Kavanaugh blasted the majority for creating what he said was “a new right for unlawful immigrant minors in U.S. Government detention to obtain immediate abortion on demand.” While not disputing that Roe v. Wade was binding precedent, he argued that the government should’ve been able to transfer the minor to a sponsor in the U.S. before she made a “momentous decision” about an abortion rather than providing her direct access to an abortion provider from an ORR shelter.

Obamacare: Kavanaugh caught some flack from conservatives for his opinion in Sky v. Holder, which challenged the authority of the individual mandate in Obamacare. Rather than take on the legal merits of the individual mandate or Obamacare in general, Kavanaugh sidestepped the larger issues and instead said the plaintiffs could not challenge the legality of the mandate because the Anti-Injunction Act required they first pay a tax before challenging it. Some conservatives haven’t forgiven him for the punt but as a Supreme Court justice, Kavanaugh may have ample opportunity to weigh in once again.

Coming out swinging: Senate Minority Leader Chuck Schumer (D-NY), now staring down the possibility of a generation of conservative constitutional jurisprudence, has vowed to fight the nomination “with everything I have” as Kavanaugh would put reproductive rights and freedoms and health care protections for millions of Americans on the judicial chopping block.  

Déjà vu: Kavanaugh’s first appointment to the DC appeals court in 2003 may not have induced the same levels of panic as his Supreme Court nomination but he was controversial among Democrats even back then. Sen. Schumer described  Kavanaugh at his first nomination hearing as an “extreme ideological” pick outside the mainstream and “among the most political in history.” At a time when Democratic memories of the Clinton impeachment were still fresh, Kavanaugh—a Starr veteran and then an employee of the Bush White House— came across as a “whole shaker” of salt in partisan wounds.

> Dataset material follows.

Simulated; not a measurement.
{"formula": "Nb5GaSn2", "space_group": "I4/mcm", "property": "dilute substitutional solute", "of": {"solute": "Mn"}, "method": {"name": "r²SCAN supercell, relaxed in a fixed cell and corrected for its strain", "program": "dft", "known_error": "In pure non-magnetic metals, plain r²SCAN missed 22 measured heats of solution by 0.13 eV on average and up to 0.5, 32 changes of volume by 0.6 Å³ and up to 3.8, with transition metals' the worst, and 18 bindings with a vacancy by 0.07 eV and up to 0.2, and all three heats at saturation were 0.3 to 0.7 eV too high; no compound was checked."}, "notes": ["One atom of Mn took the place of one of Nb or Ga or Sn in a supercell of 48 atoms that repeats every 10.7 Å, and the atoms were relaxed in the fixed cell. Each of four unlike sites was calculated.", "An element's sites are numbered in the order in which the structure lists them.", "The values leave out spin–orbit coupling."], "structure": {"cell": {"a": 10.676, "c": 5.154}, "sites": [["Nb", "4b", 0, 0.5, 0.25], ["Nb", "16k", 0.0711, 0.217, 0], ["Ga", "4a", 0, 0, 0.25], ["Sn", "8h", 0.1685, 0.6685, 0]], "relaxed_in": "r²SCAN", "starting_structure": "a measured one from the Crystallography Open Database"}, "values": {"replaces": "Nb", "site": ["Nb", "4b", 0, 0.5, 0.25], "heat_of_solution_from_its_element_eV": 0.14, "chemical_potential_of_the_replaced_atom_for_that_heat_from_its_element_eV": -0.39, "heat_of_solution_at_saturation_eV": 0.23, "change_of_volume_Å3_per_solute_atom": -2.9, "solute_moment_μB": 3.5}, "ground_state": {"method": "r²SCAN", "program": "dft", "energy_above_hull_meV_per_atom": 0, "magnetic_order": "none"}, "notes_on_the_results": {"notes": ["Its heat of solution on Nb1 is 0.14 eV, counted from antiferromagnetic δ-Mn (space group Im-3m, lower in r²SCAN than its usual form). That is for the growth of the host that favours the solute most, with a chemical potential, counted from the element at 0 K, of −0.39 eV for Nb, in equilibrium with elemental Sn and solid Nb₃Ga₂ from the Materials Project. The heat would be 0.42 eV on Nb2, 0.58 eV on Ga and 0.72 eV on Sn, in the growth that favours each. So those differences needn't be site preferences. The Mn prefers the site of Nb1 to that of Ga by 0.83 eV where the host is grown poorest in Nb, and the site of Nb1 to that of Ga by 0.33 eV where it is poorest in Ga or Sn. At saturation the heat on Nb1 is 0.23 eV, with chemical potentials, counted from the elements at 0 K, of −0.05 eV for Mn and −0.34 eV for Nb, in equilibrium with solid Nb₃Ga₂ from the Materials Project, solid Mn₃Sn (structure by analogy) and solid Mn₃Sn₂ from the Materials Project. That heat depends on how stable solid Mn₃Sn really is, for which only a predicted structure was used. The higher the heat at saturation, the less dissolves.", "With the Mn on Nb1, relaxing moves the nearest atoms: 2 Nb by 0.04 Å outwards; 4 Sn by 0.07 Å inwards. The Mn stays on the site, and as nearest neighbours has 2 Nb at 2.61 Å and 4 Sn at 2.78 Å. By the cell's stress and the host's bulk modulus, each atom of Mn would shrink the crystal by 2.9 Å³, or 16% of a mean atom's volume. The Mn has a moment of 3.48 μB. A real solute's may fluctuate or be screened, which this calculation can't show, and its size and heat depend on it. The cell has a net moment of 2.34 μB, along the solute's. The host's largest moments, up to 0.23 μB, are on 2 Nb at 2.6 Å from the solute's site.", "On Nb2 the Mn would change the volume by −1.3 Å³, has a moment of 3.79 μB, and has 2 Ga at 2.72 Å, 4 Sn at 2.76 to 3.03 Å and 3 Nb at 3.04 to 3.23 Å. On Ga it would change the volume by +0.5 Å³, has a moment of 3.08 μB, and has 2 Ga at 2.55 Å and 8 Nb at 2.74 Å. On Sn it would change the volume by −5.3 Å³, has a moment of 3.46 μB, and has 10 Nb at 2.73 to 3.00 Å.", "No site between the atoms was calculated. Each cell was relaxed again after the Mn had been pushed 0.3 Å off its place, so that no symmetry could hold it. That gained no more than 0.02 eV. A lower form may still have been missed. Zero-point motion and the entropy of vibrations are left out."]}, "run_times": {"this_property": ["Choice of a supercell: 3 s on 16 vCPUs (AMD EPYC).", "r²SCAN single point, 11 runs: from 23 s (48 atoms, 16 k-points, spin-polarised) to 11 min (48 atoms, 200 k-points, spin-polarised) on 16 vCPUs, summing to 31 min.", "r²SCAN relaxation in a fixed cell, 16 runs (48 atoms, 16 k-points): from 16 s (4 steps) to 95 s (spin-polarised, 5 steps) on 16 vCPUs, summing to 13 min.", "Together these used 12 vCPU-hours.", "Its runs, timed or not, include those on the perfect crystal, but not any shared ones behind its elements' energies and its competing phases."]}}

They were able to stall his nomination until 2006, but a repeat performance seems unlikely. Democrats need to lock down their own “No” votes and convince two Republicans to come over to their side. A look back at Kavanaugh’s nomination to the federal bench in 2006 suggests that’s not likely. The Senate confirmed him on an almost entirely party-line vote. The Republican senators Democrats are looking to for help—Susan Collins (R-ME), John McCain (R-AZ), Lisa Murkowski (R-AK) all voted for Kavanaugh the first time around and he even picked up three Democratic votes.